2014-04-28 Thread Jiangying (Jenny)
Nova now can detect host unreachable. But it fails to make out host isolation, 
host dead and nova compute service down. When host unreachable is reported, 
users have to find out the exact state by himself and then take the appropriate 
measure to recover. Therefore we'd like to improve the host detection for nova.

Currently the service group API factors out the host detection and makes it a 
set of abstract internal APIs with a pluggable backend implementation. The 
backend we designed is as follows:

A detection central agent is introduced. When a member joins into the service 
group, the member host starts to send network heartbeat to the central agent 
and writes timestamp in shared storage periodically. When the central agent 
stops receiving the network heartbeats from a member, it pings the member and 
checks the storage heartbeat before declaring the host to have failed.

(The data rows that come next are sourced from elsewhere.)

Relaxed structures from a DFT study of hexafluorobutadiene adsorbed on bare Cu2O(111)

They can include metastable forms and reference structures, such as a clean host or a free molecule. Learned potentials proposed many of the starting structures, and made any amorphous part.

A slab (4 C, 64 Cu, 6 F and 32 O atoms), relaxed in r2SCAN+rVV10 with the first 48 atoms held:
106
Lattice="11.9648 0 0 -5.9824 10.3618 0 0 0 30" pbc="T T F"
O 3.5 1.739 5
O 9.482 1.739 5
O 0.509 6.92 5
O 6.491 6.92 5
Cu -1.04 2.603 5.627
Cu 4.942 2.603 5.627
Cu -4.031 7.784 5.627
Cu 1.951 7.784 5.627
Cu 3.378 0.077 5.687
Cu 9.361 0.077 5.687
Cu 2.124 2.662 5.716
Cu 8.107 2.662 5.716
Cu 0.387 5.258 5.687
Cu 6.369 5.258 5.687
Cu -0.867 7.843 5.716
Cu 5.116 7.843 5.716
O 0.505 3.472 6.111
O 6.487 3.472 6.111
O -2.486 8.653 6.111
O 3.496 8.653 6.111
Cu -2.011 4.684 6.224
Cu 3.971 4.684 6.224
Cu -5.002 9.865 6.224
Cu 0.98 9.865 6.224
O -0.15 0.395 7.472
O 5.833 0.395 7.472
O -3.141 5.576 7.472
O 2.841 5.576 7.472
Cu 0.05 3.676 7.914
Cu 6.032 3.676 7.914
Cu -2.941 8.857 7.914
Cu 3.041 8.857 7.914
Cu 1.334 1.229 8.211
Cu 4.325 1.218 8.158
Cu 7.316 1.229 8.211
Cu 10.307 1.218 8.158
Cu -1.658 6.41 8.211
Cu 1.334 6.399 8.158
Cu 4.325 6.41 8.211
Cu 7.316 6.399 8.158
Cu 2.772 3.872 8.253
Cu 8.754 3.872 8.253
Cu -0.219 9.053 8.253
Cu 5.763 9.053 8.253
O 2.842 2.11 8.836
O 8.824 2.11 8.836
O -0.149 7.291 8.836
O 5.833 7.291 8.836
O -0.276 3.763 9.746
O 5.691 3.753 9.732
O -3.235 9.005 9.729
O 2.738 8.96 9.72
Cu 7.202 4.698 10.234
Cu -4.739 9.932 10.311
Cu 1.291 9.998 10.269
Cu 5.734 2.043 10.441
Cu 4.201 4.639 10.374
Cu 1.192 4.652 10.441
Cu 2.713 7.225 10.401
Cu -3.196 7.27 10.384
Cu 4.228 9.837 10.398
Cu -1.726 9.883 10.375
Cu -0.253 2.07 10.495
Cu -1.732 4.662 10.454
Cu 2.758 1.806 10.663
Cu 8.708 1.865 10.662
Cu -0.209 7.022 10.739
Cu 5.751 7.011 10.673
O 2.711 5.487 11.034
O 8.696 5.526 10.996
O 5.743 0.344 11.141
O 11.689 0.343 11.114
Cu 0.031 9.093 12.106
Cu 5.992 9.282 12.346
O 2.625 1.4 12.479
O 8.7 1.614 12.502
Cu 8.168 4.545 12.524
Cu -0.363 5.377 12.479
O 5.703 6.561 12.502
Cu 10.118 2.845 12.554
Cu -1.588 7.457 12.648
Cu 1.245 2.645 12.656
Cu 3.135 4.508 12.708
Cu 2.631 10.129 12.654
Cu 1.126 7.204 12.81
Cu 4.186 7.594 12.766
Cu -3.382 9.904 12.764
Cu 4.153 2.336 12.927
Cu 7.297 7.386 12.922
Cu 7.144 2.445 12.981
Cu 5.675 4.772 12.973
O 2.601 8.387 13.076
O -3.134 8.199 13.348
O -0.277 3.603 13.437
O 5.614 3.1 13.649
O 1.953 5.579 13.849
C -0.347 3.527 14.821
F -1.44 2.787 15.151
F 0.73 2.825 15.245
C 1.944 5.662 15.171
C -0.457 4.859 15.521
F 2.611 6.77 15.622
F 2.614 4.601 15.728
C 0.521 5.745 15.723
F -1.693 5.133 15.949
F 0.224 6.869 16.362

A slab (4 C, 64 Cu, 6 F and 32 O atoms), relaxed in r2SCAN+rVV10 with the first 48 atoms held:
106
Lattice="11.9648 0 0 -5.9824 10.3618 0 0 0 30" pbc="T T F"
O 3.5 1.739 5
O 9.482 1.739 5
O 0.509 6.92 5
O 6.491 6.92 5
Cu -1.04 2.603 5.627
Cu 4.942 2.603 5.627
Cu -4.031 7.784 5.627
Cu 1.951 7.784 5.627
Cu 3.378 0.077 5.687
Cu 9.361 0.077 5.687
Cu 2.124 2.662 5.716
Cu 8.107 2.662 5.716
Cu 0.387 5.258 5.687
Cu 6.369 5.258 5.687
Cu -0.867 7.843 5.716
Cu 5.116 7.843 5.716
O 0.505 3.472 6.111
O 6.487 3.472 6.111
O -2.486 8.653 6.111
O 3.496 8.653 6.111
Cu -2.011 4.684 6.224
Cu 3.971 4.684 6.224
Cu -5.002 9.865 6.224
Cu 0.98 9.865 6.224
O -0.15 0.395 7.472
O 5.833 0.395 7.472
O -3.141 5.576 7.472
O 2.841 5.576 7.472
Cu 0.05 3.676 7.914
Cu 6.032 3.676 7.914
Cu -2.941 8.857 7.914
Cu 3.041 8.857 7.914
Cu 1.334 1.229 8.211
Cu 4.325 1.218 8.158
Cu 7.316 1.229 8.211
Cu 10.307 1.218 8.158
Cu -1.658 6.41 8.211
Cu 1.334 6.399 8.158
Cu 4.325 6.41 8.211
Cu 7.316 6.399 8.158
Cu 2.772 3.872 8.253
Cu 8.754 3.872 8.253
Cu -0.219 9.053 8.253
Cu 5.763 9.053 8.253
O 2.842 2.11 8.836
O 8.824 2.11 8.836
O -0.149 7.291 8.836
O 5.833 7.291 8.836
O -0.276 3.849 9.741
O 5.753 3.894 9.721
O -3.135 8.877 9.746
O 2.67 9.119 9.72
Cu -3.17 7.08 10.239
Cu 4.256 9.9 10.293
Cu 1.135 10.016 10.269
Cu -0.165 2.127 10.427
Cu 1.176 4.761 10.406
Cu 4.263 4.758 10.406
Cu 2.651 7.395 10.406
Cu -4.606 9.775 10.415
Cu 5.71 2.196 10.496
Cu -1.71 4.705 10.522
Cu 7.24 4.703 10.505
Cu -1.695 9.796 10.484
Cu 2.749 1.93 10.675
Cu 8.692 2.215 10.675
Cu -0.118 7.461 10.72
Cu 5.615 7.457 10.668
O -0.143 0.339 10.888
O 2.709 5.617 10.944
O 5.661 0.47 11.17
O 8.758 5.466 11.263
Cu -0.227 5.867 12.445
O 2.645 1.781 12.523
O 8.692 2.374 12.523
Cu -1.456 2.852 12.506
O 5.372 7.679 12.504
Cu 11.072 0.391 12.616
Cu -3.097 6.749 12.615
Cu 0.55 10.029 12.633
Cu 4.092 2.965 12.652
Cu 7.036 3.179 12.656
Cu 5.476 5.811 12.682
Cu 1.207 7.75 12.695
Cu -1.226 8.218 12.683
Cu -3.188 10.284 12.733
Cu 1.113 2.809 12.795
Cu 2.782 5.846 12.755
Cu 7.073 8.353 12.839
Cu 3.777 8.582 12.898
Cu 8.693 0.615 13.018
O 5.496 4.037 13.049
O -3.07 8.52 13.322
O -0.198 4.096 13.441
O 2.151 9.286 13.481
O 3.061 6.135 14.527
F -1.941 4.094 14.818
C -0.579 4.187 14.768
F 2.248 4.093 15.017
F -0.115 3.113 15.442
C 2.395 5.436 15.408
C -0.199 5.507 15.406
C 1.013 5.989 15.69
F -1.26 6.287 15.662
F 1.082 7.211 16.211
F 3.067 5.383 16.592

A slab (4 C, 64 Cu, 6 F and 32 O atoms), relaxed in r2SCAN+rVV10 with the first 48 atoms held:
106
Lattice="11.9648 0 0 -5.9824 10.3618 0 0 0 30" pbc="T T F"
O 3.5 1.739 5
O 9.482 1.739 5
O 0.509 6.92 5
O 6.491 6.92 5
Cu -1.04 2.603 5.627
Cu 4.942 2.603 5.627
Cu -4.031 7.784 5.627
Cu 1.951 7.784 5.627
Cu 3.378 0.077 5.687
Cu 9.361 0.077 5.687
Cu 2.124 2.662 5.716
Cu 8.107 2.662 5.716
Cu 0.387 5.258 5.687
Cu 6.369 5.258 5.687
Cu -0.867 7.843 5.716
Cu 5.116 7.843 5.716
O 0.505 3.472 6.111
O 6.487 3.472 6.111
O -2.486 8.653 6.111
O 3.496 8.653 6.111
Cu -2.011 4.684 6.224
Cu 3.971 4.684 6.224
Cu -5.002 9.865 6.224
Cu 0.98 9.865 6.224
O -0.15 0.395 7.472
O 5.833 0.395 7.472
O -3.141 5.576 7.472
O 2.841 5.576 7.472
Cu 0.05 3.676 7.914
Cu 6.032 3.676 7.914
Cu -2.941 8.857 7.914
Cu 3.041 8.857 7.914
Cu 1.334 1.229 8.211
Cu 4.325 1.218 8.158
Cu 7.316 1.229 8.211
Cu 10.307 1.218 8.158
Cu -1.658 6.41 8.211
Cu 1.334 6.399 8.158
Cu 4.325 6.41 8.211
Cu 7.316 6.399 8.158
Cu 2.772 3.872 8.253
Cu 8.754 3.872 8.253
Cu -0.219 9.053 8.253
Cu 5.763 9.053 8.253
O 2.842 2.11 8.836
O 8.824 2.11 8.836
O -0.149 7.291 8.836
O 5.833 7.291 8.836
O 5.789 3.74 9.747
O -0.291 4.069 9.66
O -3.33 8.918 9.724
O 2.805 9.072 9.748
Cu 1.204 9.835 10.308
Cu -4.718 9.983 10.348
Cu 4.279 10.037 10.345
Cu 5.697 2.01 10.42
Cu -0.191 2.357 10.39
Cu 4.314 4.633 10.437
Cu 1.24 4.842 10.414
Cu 2.831 7.353 10.434
Cu -1.821 9.742 10.432
Cu 7.251 4.58 10.54
Cu -1.783 4.827 10.484
Cu -3.298 7.241 10.526
Cu 2.737 1.996 10.673
Cu 8.934 2.1 10.681
Cu 5.761 7.064 10.665
Cu -0.139 7.395 10.67
O -0.204 0.609 10.949
O 5.655 0.269 11.043
O 2.843 5.599 11.018
O 8.654 5.547 11.295
Cu -1.269 3.292 12.418
Cu 1.159 3.298 12.402
O 2.525 1.968 12.511
O 9.201 2.107 12.522
Cu -0.016 5.44 12.546
O 5.679 6.841 12.506
O -0.087 7.437 12.495
Cu 5.789 9.86 12.494
Cu 6.772 0.362 12.579
Cu -1.776 8.158 12.724
Cu 2.449 0.142 12.769
Cu 4.226 2.664 12.755
Cu 7.468 2.692 12.817
Cu 5.748 5.02 12.775
Cu 2.419 5.412 12.82
Cu -2.449 5.46 12.929
Cu 7.157 7.892 12.862
Cu 1.48 8.321 12.905
Cu 9.148 0.322 12.974
Cu 4.31 7.981 12.964
O 5.838 3.291 13.277
O -3.348 8.806 13.348
O 2.996 9.011 13.612
O -1.18 5.423 14.304
C 2.027 5.299 14.689
F 9.794 3.57 15.063
F 1.271 6.359 15.126
C 1.407 4.021 15.187
C -1.157 4.505 15.267
F 3.25 5.421 15.323
F 2.322 3.068 15.394
C 0.123 3.689 15.405
F -0.107 2.444 15.845
F -1.453 5.077 16.465

A slab (4 C, 64 Cu, 6 F and 32 O atoms), relaxed in r2SCAN+rVV10 with the first 48 atoms held:
106
Lattice="11.9648 0 0 -5.9824 10.3618 0 0 0 30" pbc="T T F"
O 3.5 1.739 5
O 9.482 1.739 5
O 0.509 6.92 5
O 6.491 6.92 5
Cu -1.04 2.603 5.627
Cu 4.942 2.603 5.627
Cu -4.031 7.784 5.627
Cu 1.951 7.784 5.627
Cu 3.378 0.077 5.687
Cu 9.361 0.077 5.687
Cu 2.124 2.662 5.716
Cu 8.107 2.662 5.716
Cu 0.387 5.258 5.687
Cu 6.369 5.258 5.687
Cu -0.867 7.843 5.716
Cu 5.116 7.843 5.716
O 0.505 3.472 6.111
O 6.487 3.472 6.111
O -2.486 8.653 6.111
O 3.496 8.653 6.111
Cu -2.011 4.684 6.224
Cu 3.971 4.684 6.224
Cu -5.002 9.865 6.224
Cu 0.98 9.865 6.224
O -0.15 0.395 7.472
O 5.833 0.395 7.472
O -3.141 5.576 7.472
O 2.841 5.576 7.472
Cu 0.05 3.676 7.914
Cu 6.032 3.676 7.914
Cu -2.941 8.857 7.914
Cu 3.041 8.857 7.914
Cu 1.334 1.229 8.211
Cu 4.325 1.218 8.158
Cu 7.316 1.229 8.211
Cu 10.307 1.218 8.158
Cu -1.658 6.41 8.211
Cu 1.334 6.399 8.158
Cu 4.325 6.41 8.211
Cu 7.316 6.399 8.158
Cu 2.772 3.872 8.253
Cu 8.754 3.872 8.253
Cu -0.219 9.053 8.253
Cu 5.763 9.053 8.253
O 2.842 2.11 8.836
O 8.824 2.11 8.836
O -0.149 7.291 8.836
O 5.833 7.291 8.836
O 2.628 9.212 9.649
O -0.151 3.8 9.748
O 5.673 3.845 9.731
O -3.276 8.934 9.734
Cu 7.272 4.631 10.283
Cu 1.281 4.825 10.342
Cu 4.23 4.832 10.362
Cu -3.171 7.202 10.406
Cu 2.696 7.524 10.424
Cu 4.152 9.941 10.448
Cu 1.133 10.017 10.429
Cu -0.211 2.097 10.473
Cu 5.669 2.149 10.478
Cu -1.654 4.615 10.455
Cu -4.754 9.808 10.451
Cu -1.802 9.794 10.485
Cu 2.754 1.877 10.665
Cu 8.73 2.206 10.669
Cu -0.183 7.197 10.677
Cu 5.59 7.234 10.672
O 8.785 5.458 11.03
O 2.755 5.783 10.988
O 11.699 0.353 11.094
O 5.59 0.435 11.174
Cu 8.629 0.239 12.439
Cu 1.389 8.46 12.408
O 2.732 1.628 12.505
O 8.631 2.2 12.504
Cu 2.654 4.641 12.503
O -0.021 7.17 12.519
O 5.27 7.212 12.507
Cu 3.813 8.469 12.488
Cu 7.679 5.504 12.568
Cu -1.666 2.951 12.748
Cu -1.731 7.843 12.742
Cu 0.046 5.345 12.777
Cu 6.984 7.832 12.832
Cu -3.334 10.173 12.775
Cu 6.19 0.15 12.922
Cu 11.277 0.08 12.862
Cu 1.281 2.693 12.894
Cu 4.128 2.753 12.933
Cu 7.031 3.073 12.852
Cu 5.316 5.426 12.94
O -3.352 8.443 13.271
O -0.136 3.66 13.39
O 5.493 3.742 13.54
O 5.188 9.99 14.615
F 3.389 8.625 14.732
C 0.688 10.238 14.76
F 0.881 8.933 15.111
C 7.81 0.742 15.209
F 7.388 2.017 15.315
C 4.104 9.749 15.288
C 9.131 0.563 15.372
F 5.548 0.288 15.452
F 9.835 1.673 15.649
F 4.402 9.331 16.545

A slab (64 Cu and 32 O atoms), relaxed in r2SCAN+rVV10 with the first 48 atoms held:
96
Lattice="11.9648 0 0 -5.9824 10.3618 0 0 0 26" pbc="T T F"
O 3.5 1.739 5
O 9.482 1.739 5
O 0.509 6.92 5
O 6.491 6.92 5
Cu -1.04 2.603 5.627
Cu 4.942 2.603 5.627
Cu -4.031 7.784 5.627
Cu 1.951 7.784 5.627
Cu 3.378 0.077 5.687
Cu 9.361 0.077 5.687
Cu 2.124 2.662 5.716
Cu 8.107 2.662 5.716
Cu 0.387 5.258 5.687
Cu 6.369 5.258 5.687
Cu -0.867 7.843 5.716
Cu 5.116 7.843 5.716
O 0.505 3.472 6.111
O 6.487 3.472 6.111
O -2.486 8.653 6.111
O 3.496 8.653 6.111
Cu -2.011 4.684 6.224
Cu 3.971 4.684 6.224
Cu -5.002 9.865 6.224
Cu 0.98 9.865 6.224
O -0.15 0.395 7.472
O 5.833 0.395 7.472
O -3.141 5.576 7.472
O 2.841 5.576 7.472
Cu 0.05 3.676 7.914
Cu 6.032 3.676 7.914
Cu -2.941 8.857 7.914
Cu 3.041 8.857 7.914
Cu 1.334 1.229 8.211
Cu 4.325 1.218 8.158
Cu 7.316 1.229 8.211
Cu 10.307 1.218 8.158
Cu -1.658 6.41 8.211
Cu 1.334 6.399 8.158
Cu 4.325 6.41 8.211
Cu 7.316 6.399 8.158
Cu 2.772 3.872 8.253
Cu 8.754 3.872 8.253
Cu -0.219 9.053 8.253
Cu 5.763 9.053 8.253
O 2.842 2.11 8.836
O 8.824 2.11 8.836
O -0.149 7.291 8.836
O 5.833 7.291 8.836
O 5.803 3.767 9.743
O -0.377 3.871 9.704
O -3.119 9.149 9.723
O 2.69 9.106 9.722
Cu -3.219 7.345 10.123
Cu 2.692 7.306 10.204
Cu 4.286 4.621 10.315
Cu 1.161 4.683 10.305
Cu 1.143 9.923 10.342
Cu 4.225 9.94 10.348
Cu -0.217 2.141 10.357
Cu 7.235 4.773 10.354
Cu -1.777 4.858 10.422
Cu -4.649 9.914 10.441
Cu 5.801 2.114 10.601
Cu -1.621 9.9 10.551
Cu 2.779 1.967 10.674
Cu 8.719 2.49 10.651
O 2.742 5.497 10.75
Cu -0.113 7.554 10.732
Cu 5.557 7.662 10.659
O -0.21 0.393 10.99
O -3.299 5.713 11.048
O 5.787 0.427 11.364
O 8.597 3.042 12.438
Cu 10.843 0.993 12.521
O 2.702 1.864 12.523
Cu -0.327 5.919 12.47
Cu 2.81 6.169 12.464
Cu -3.108 6.89 12.483
O 5.286 8.015 12.501
Cu 2.824 0.013 12.726
Cu 1.195 2.957 12.661
Cu 4.043 3.157 12.671
Cu 6.909 3.729 12.709
Cu -1.22 8.339 12.684
Cu -1.606 3.492 12.755
Cu 5.309 6.151 12.765
Cu 1.099 7.809 12.82
Cu 7.054 8.473 12.823
Cu 0.91 10.196 12.774
O -0.017 4.211 13.135
O 5.293 4.383 13.133
Cu 3.753 9.048 13.124
Cu 8.657 1.419 13.246
O -3.087 8.607 13.297
O 2.73 7.498 13.657
O 2.417 10.133 13.847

network heartbeat|network ping|storage heartbeat| state  | reason
|-||---|--
OK   |  - |-| Running | -
  Not OK |   Not OK   | Not OK  | Dead   | hardware 
failure/abnormal host shut down
  Not OK | OK | Not OK  | Service unreachable| service 
process crashed
  Not OK |   Not OK   |   OK| Isolated   | network 
unreachable

Based on the state recognition table, nova can discern the exact host state and 
assign the reasons.

Thoughts?

Jenny

___
OpenStack-dev mailing list
OpenStack-dev@lists.openstack.org
http://lists.openstack.org/cgi-bin/mailman/listinfo/openstack-dev


Re: [openstack-dev] [nova][service group]improve host state detection

2014-04-28 Thread John Garbutt
On 28 April 2014 13:30, Jiangying (Jenny)  wrote:
> Nova now can detect host unreachable. But it fails to make out host
> isolation, host dead and nova compute service down. When host unreachable is
> reported, users have to find out the exact state by himself and then take
> the appropriate measure to recover. Therefore we’d like to improve the host
> detection for nova.
>
> Currently the service group API factors out the host detection and makes it
> a set of abstract internal APIs with a pluggable backend implementation. The
> backend we designed is as follows:
>
> A detection central agent is introduced. When a member joins into the
> service group, the member host starts to send network heartbeat to the
> central agent and writes timestamp in shared storage periodically. When the
> central agent stops receiving the network heartbeats from a member, it pings
> the member and checks the storage heartbeat before declaring the host to
> have failed.
>
> 
>
> network heartbeat|network ping|storage heartbeat| state  | reason
>
> |-||---|--
>
> OK   |  - |-| Running | -
>
>   Not OK |   Not OK   | Not OK  | Dead   |
> hardware failure/abnormal host shut down
>
>   Not OK | OK | Not OK  | Service unreachable|
> service process crashed
>
>   Not OK |   Not OK   |   OK| Isolated   |
> network unreachable
>
> 
>
> Based on the state recognition table, nova can discern the exact host state
> and assign the reasons.
>
> Thoughts?

I don't think Nova should try to include functionality that
re-implements other good monitoring tools (Nagios, etc)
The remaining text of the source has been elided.